One of the first things I learned in Scrum is the importance of a task being “Done”. In short, until something is done, you don’t get the value.

In a team, this can mean limiting the amount of work in progress at a given time. Kanban uses work in progress limits because it helps teams get things done.

The main idea behind WIP limits can be explained by this simple phrase: Stop starting, start finishing. WIP limits encourage us to finish work that’s already in process before introducing more work into the system. The more work teams try to juggle at once, the harder it is for them to take work to the finish line.

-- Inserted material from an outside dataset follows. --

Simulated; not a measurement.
{"formula": "Mg3Zn", "space_group": "Cmcm", "property": "optical response and colour of a metal", "method": {"name": "r²SCAN", "program": "dft", "known_error": "In our tests on 21 metals, its reflectance near 633 nm missed the measured one by 4 percentage points in the median, but by 19 to 28 in copper, TiN and AuAl₂, and in an earlier test by 38 in VN."}, "notes": ["The spectrum is that of independent particles, without local fields or spin–orbit coupling. The free electrons' damping isn't calculated, but taken as 0.1 eV. The transitions between bands are smeared by 0.1 eV, and their lifetimes, which would smooth peaks and dips, are left out.", "A reflectance is a flat surface's at normal incidence, and the colour is that of its mirror reflection in daylight. They and ε are means over polarisations. The film is free-standing and has that mean ε, and the sunlight is AM1.5G. The sphere is far smaller than the wavelength, and a value for a range is a mean over photon energy.", "The lowest plasmon is taken as the first energy at which ε₁ rises through zero with an ε₂ under 2, or under 5 if that zero is sharp. The strongest peak of energy loss can lie far higher. Over 8 eV ε₁ often grazes zero, so the plasmon can be many eV wide, and another zero could have counted. Its energy hasn't been tested against measurement."], "caution": "The crystal's structure or ground state is in some doubt; see the notes after the results.", "values": {"unscreened_plasma_energy_of_free_electrons_eV": 6.22, "least_unscreened_plasma_energy_over_polarisations_eV": 6.0, "polarisation_of_plasmon_and_onset": "none, as they are those of the mean ε", "lowest_plasmon_eV": 11.35, "interband_onset_eV": null, "reflectance_percent": {"450 nm": 87, "550 nm": 87, "633 nm": 86, "650 nm": 85}, "permittivity_at_633_nm": {"ε1": -36, "ε2": 20}, "interband_ε2": {"0.5 eV": 112, "0.75 eV": 79, "1 eV": 97, "1.25 eV": 58, "1.5 eV": 43, "2 eV": 18, "3 eV": 4.2, "5 eV": 0.86}, "plasmonic_quality_−ε1/ε2_at_633_nm": 1.8, "colour_CIELAB": {"L*": 95, "a*": 0, "b*": -1, "C*": 1}, "sunlight_absorbed_by_an_opaque_piece_percent": 15, "daylight_through_a_10_nm_film_percent": 16, "width_of_hyperbolic_range_eV": 0.0, "absorption_of_a_small_sphere_in_water_um2_per_um3": {"400 to 700 nm": 5.3, "700 to 1350 nm": 1.6}, "mean_interband_ε2_from_800_to_2500_nm": 75}, "structure": {"cell": {"a": 3.219, "b": 10.952, "c": 9.059}, "sites": [["Mg", "4c", 0, 0.0395, 0.25], ["Mg", "8f", 0, 0.3643, 0.0348], ["Zn", "4c", 0, 0.7551, 0.25]], "relaxed_in": "r²SCAN", "starting_structure": "a calculated one from the Open Quantum Materials Database"}, "ground_state": {"method": "r²SCAN", "program": "dft", "energy_above_hull_meV_per_atom": 10, "magnetic_order": "none"}, "notes_on_the_results": {"notes": ["The free electrons' plasma energy is 6.22 eV (6.4 along a, 6.0 along b and 6.3 along c). With the transitions between bands, the lowest plasmon lies at 11.35 eV, where the mean ε₁ rises through zero and ε₂, with the free electrons' part, is 0.20.", "The mean ε₂ of the transitions between bands is already over 1 at 0.3 eV, the lowest energy that is looked at, so no onset is given. But it falls under 1 higher up. Counting only energies below 5 eV, it stays there longest from 4.79 eV, and that stretch lasts up to 19 eV, as far as is looked. A clear window, in which it stays under 1 just above the plasmon, is looked for only where the plasmon lies under 5 eV.", "At 633 nm, depending on the polarisation, it reflects 86% along a, 87% along b and 84% along c, a contrast of 2 points by the unrounded values.", "The absorption of a small sphere of it in water has no strong, clear peak between 0.5 and 5 eV, but rises to 231 μm² per μm³ by 5 eV. The sphere's plasmon needs ε₁ near −3.5 and a small ε₂.", "From 0.79 eV to 0.97 eV, ε₁ is negative for one polarisation and positive for another. But to count as hyperbolic it has to be larger in size than ε₂ in both, and no such range is 0.05 eV wide. Within that stretch it comes nearest at 0.88 eV, where ε is −96 + 75i along a, 27 + 105i along b and −9.1 + 63i along c.", "The remaining notes are on the crystal's structure and ground state.", "Learned potentials relaxed some other structures of this formula and put them higher, and DFT didn't calculate them, so one may still be lower."]}, "run_times": {"this_property": ["r²SCAN single point with independent-particle optics (8 atoms, 432 k-points, 216-point k-mesh for the optics, 91 bands, k·p interpolation between the k-points): 94 s on 4 vCPUs (AMD EPYC)."]}}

Why we need WIP limits”, PlanView

The lure of a new task

I’ve seen it a lot with tech teams. A developer considers their task as code complete. They submit it for review – and almost immediately, they grab the next item from the backlog.

This might be because idle time is seen as a negative thing. However, having slack in the team is important. There are plenty of things a developer can do when they submit their code for review.

One is checking if anything needs their review. Or if anything else on the Kanban board could be moved along.

Another is waiting a little while for reviews on their work. While I don’t think people should sit for days waiting for comments – they may need to give the team a gentle nudge – immediately jumping to a new task isn’t a great thing to do.

As soon as the first task receives feedback – if further work is needed – the person now has 2 tasks in progress.

Keeping things focused

Sometimes, the mindset is that if a team has 5 or 6 developers, they can work on 5 or 6 totally distinct tasks.

Instead of having as many balls in the air as you have people, it’s better to get the team to focus on a smaller number of tasks and see them through to completion.

As product managers, we should be setting goals for each cycle of work. Ideally this should be an overarching theme that all work links back to, and not a “grab bag” of 10 totally different things.

Are you always busy?

Being too busy should not be seen as a trophy — it can mean you’re overloaded and stressed out.

If a task is on your to-do list for too long, and more tasks are being added to your list all the time, you can quickly feel overburdened.

To avoid this, try to limit the number of things you have in progress at any one time. You can do this by focusing on getting things done.

It can be very rewarding to finish a task. It doesn’t mean you can’t add to something in future — it just means you’re marking the task as complete. Make sure each task has a clear goal, so you know what “done” looks like.

By focusing on getting things done, you can start working through your backlog, stop feeling so busy, and finish more things!